Saturday, February 04, 2006

Madrid backs Gas Natural takeover

The Spanish government has given approval to Gas Natural's 22.4bn euro ($27bn; £15bn) hostile takeover of fellow Spanish energy company Endesa.

Gas Natural's approach for electricity firm Endesa had already been approved by Spain's energy industry watchdog.

Combined, they create the world's third biggest energy firm.

Endesa has strongly opposed the deal, but Spain's government has a policy of promoting industry consolidation to create "national champions".


Not only does it not damage competition, it fosters it
Deputy Prime Minister Maria Teresa Fernandez de la Vega

Madrid hopes that such larger firms will be better able to compete on the global stage.

Outside of Spain both companies have large operations in Latin America.

'National interest'

"The success of the transaction will produce increased competition and, as a result, an increase in the quality of the service and a reduction in prices," said Spain's Deputy Prime Minister Maria Teresa Fernandez de la Vega.
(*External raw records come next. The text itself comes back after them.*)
Simulation summary

HSE06 on r2SCAN geometries run on amorphous Ga-Zn-O with Ga:Zn = 1:5, O atom (bonded to 4 Zn; 3.87 Å from the defect) at an O vacancy holding two H (charge +2; as one H on metal and a hydroxyl; the missing O was bonded to 2 Ga and 1 Zn; nearest metals Ga at 1.4 Å, Zn at 1.9 Å, Ga at 2.3 Å, Zn at 3.6 Å and Zn at 3.6 Å) (remark: such values missed their lab check; a learned potential made the glass; includes a lasting rearrangement of the glass) finished: quadrupole coupling C_Q of ¹⁷O = 3.55 MHz
r2SCAN+rVV10 run on one Pd atom on free-standing monolayer 1H-MoSe2 with a vacancy of one Mo and all its six Se neighbours (remark: this method missed its lab check; includes a lasting relaxation of the sheet; the empty opening is metastable) finished: binding energy (at its deepest site, against the free atom, positive if bound) = 5.43 eV, energy relative to the free atom (at the transition state for passing through) = -4.67 eV, energy relative to bulk Pd (at its deepest site) = -0.99 eV, energy relative to bulk Pd (at the transition state for passing through) = -0.23 eV, energy relative to an adatom on the pristine sheet (at its deepest site) = -2.94 eV, energy relative to an adatom on the pristine sheet (at the transition state for passing through) = -2.18 eV
r2SCAN meta-GGA run on monoclinic hafnium oxide, C–C complex (C_{O}–C_{O}), charge +2, at a 3-fold site of O, C1 symmetry, atom: the other of the defect's two C, with 1 C and 3 Hf as neighbours finished: single-atom (Einstein) wavenumber (stiffest axis, with all other atoms held) = 1376 cm-1, single-atom (Einstein) wavenumber (middle axis, with all other atoms held) = 462 cm-1, single-atom (Einstein) wavenumber (softest axis, with all other atoms held) = 391 cm-1
r2SCAN on r2SCAN+rVV10 geometries run on bixbyite In₂O₃ exposing an adsorbate-free (111) plane, surface In atom (bonded to 5 O, and to O of the adsorbate; 1.3 Å below the adsorbate-free surface's top heavy atom; one of 2 alike) beside reacted MoO2Cl2 (split into ClMoO2 (on In and O) and Cl (on In)), adsorbed at an areal density of 0.56/nm² (remark: other products may be lower) finished: Bader charge of In (ground state) = 1.94 e, Bader charge of In (with the core hole, counting its charge) = 2.38 e, range of the initial-state In 3d5/2 shifts over the like atoms (highest less lowest) = 0.12 eV
ωB97M-V//ωB97X-D3(BJ) run on gas-phase dissociation Si(nBu)F3⁺ → SiF3⁺ + nBu (remark: not checked against measurements) finished: dissociation energy at 0 K = 3.03 eV
HSE06 on r2SCAN geometries run on amorphous mixed oxide of indium, gallium and zinc in the atomic proportions 1:1:4, Zn atom (bonded to 4 O; 3.55 Å from the defect) at an O vacancy holding one H (charge +1; as H on metal; the missing O was bonded to 4 Zn; nearest metals Zn at 2.0 Å, Zn at 2.0 Å, Zn at 2.0 Å, Zn at 3.0 Å and Zn at 3.4 Å) (remark: such values missed their lab check; a learned potential made the glass) finished: quadrupole coupling C_Q of ⁶⁷Zn = 24.4 MHz
ωB97X-D3(BJ) run on transition state for formation of Pt(SiHCl₂)Cl(CO)₂ and HCl from PtCl₂(CO)₂ and SiH₂Cl₂ by homogeneous vapor-phase silylation, singlet pathway, elementary step 2 of 2 finished: magnitude of the imaginary frequency = 821 cm-1, Pt-H distance (additional bond between the two reactants) = 1.62 Å, Pt-H Mayer bond order (additional bond between the two reactants) = 0.55, total Hirshfeld charge on the first reactant's atoms = 0.01 e
ωB97M-V//r2SCAN+rVV10 run on amorphous SiO₂ with 4.1 OH/nm², reaction [C2H3O2]* + Ru(EtCp)(dmpd) → dmpd* + [C2H3O2]Ru(EtCp)* (Ru(EtCp)(dmpd) = (2,4-dimethylpentadienyl)(ethylcyclopentadienyl)ruthenium) at a full inhibitor layer of acetic acid (bound by AcOH + OH* → C2H3O2* + H2O; 3.4 per nm²), cell footprint 1.45 nm² (remark: not checked against measurements; a higher saddle may lie on the way; crowded by its periodic images; from a constrained structure, not a true saddle; one patch of a glass that a learned potential made; the slab has a lower form) finished: activation barrier (from the adsorbed state) = 3.02 eV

"The deal is in Spain's interest because the company that will be formed by the merger will be one of Europe's biggest companies.

"Not only does it not damage competition, it fosters it."

However, the approval is subject to conditions, and the combined group will have to shed 4,300 megawatts of electricity generating capacity.

Gas Natural will also have to sell all but 1% of its 15% stake in gas distributor Enagas.

Endesa shareholders will now discuss the Gas Natural offer at their annual general meeting on 24 February.

They will vote on the deal at an extraordinary general meeting at a later date.